In other words, do you know what you want to do post graduation? If you don’t, that will reflect strongly in your resume. Unfortunately, many graduates believe that all they have to do is list their academic information and their professional experience, if any, and companies will come calling, wanting them to interview. Preferably for a major position.

Nothing could be further from the truth.

The job of a hiring manager or recruiter is to find the ideal talent for the company. It’s not to determine what you want to do with your life. If you haven’t a clue, they won’t either. Therefore, the information in your resume’s opening summary must align very closely with the position’s requirements. You must show that you have the skills and knowledge, and perhaps the experience, to do the work. If you want the job, that’s your goal.

Did You Challenge Yourself During School?

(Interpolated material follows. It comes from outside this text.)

formula	functional	remark	d(Nb–Cl) at the transition state for the bond being cleaved [Å]	magnitude of the imaginary vibrational wavenumber at the saddle point, slab kept rigid [cm⁻¹]	net adsorbate charge at the transition state from Bader analysis [e]	change in forward activation energy on including zero-point energy [eV]
elementary step NbCl3* + * → NbCl2* + Cl* on NbSi2(10-12) with Si termination	rev-vdW-DF2	the surface itself rearranges	3.23	114	-0.48	-0.02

If you took the easiest coursework and did the bare minimum of what was required to graduate, you won’t be at the top of anyone’s list. Past performance is predictive of future performance. Hiring managers know that anyone who was lazy in school will be lazy on the job. Therefore, beef up your academics and any extracurricular activities that can further your goal. Then list them on your resume.

Do You Have Long- and Short-Term Goals?

You should and they need to be clear in your resume’s opening summary. However, you don’t want to make them an objective. For example: “Looking for a fast-paced, challenging position in Information Technology, where I can increase my knowledge.” Your objective should be to make the company money or save it money. Show how you can do that in your qualifications summary and you’ll be invited to interview.

Do You Have Solid Work Experience?

If you worked at your parent’s company filing and answering phones during the summer, that’s not going to impress. Having a real job (eg: retail, restaurant work, customer service) shows you have what it takes to reach your goal. These aren’t easy positions. Did you use what you earned to pay for school? Mention it. That’s the kind of determination hiring managers want to see.

Who are Your Role Models?

Was there a professor who made the coursework come alive for you? Did someone mentor you during school? Although it’s not appropriate to mention these individuals on a resume, you can speak of them in your cover letter. More importantly, if they’re willing to recommend you, ask for a brief quote that you can include in your cover letter.

Do You Have What it Takes to Stick with the Job?

The open position may be no more than a stepping stone for you, but for the hiring manager and company, it’s business. They don’t want to hire someone who’s only go to be there a couple of months. Therefore, it’s important that your resume doesn’t scream job-hopper. If you kept looking for the perfect part-time position in college, one that was fun, rather than work, it will be obvious to the hiring manager, and you won’t be called in to interview.

Resumes are all about showcasing your brand and your expertise as it pertains to the targeted job. Hiring managers know what they want in a candidate. Now you know that too. When crafting a resume, keep the above tips in mind. They’ll make your job search that much easier.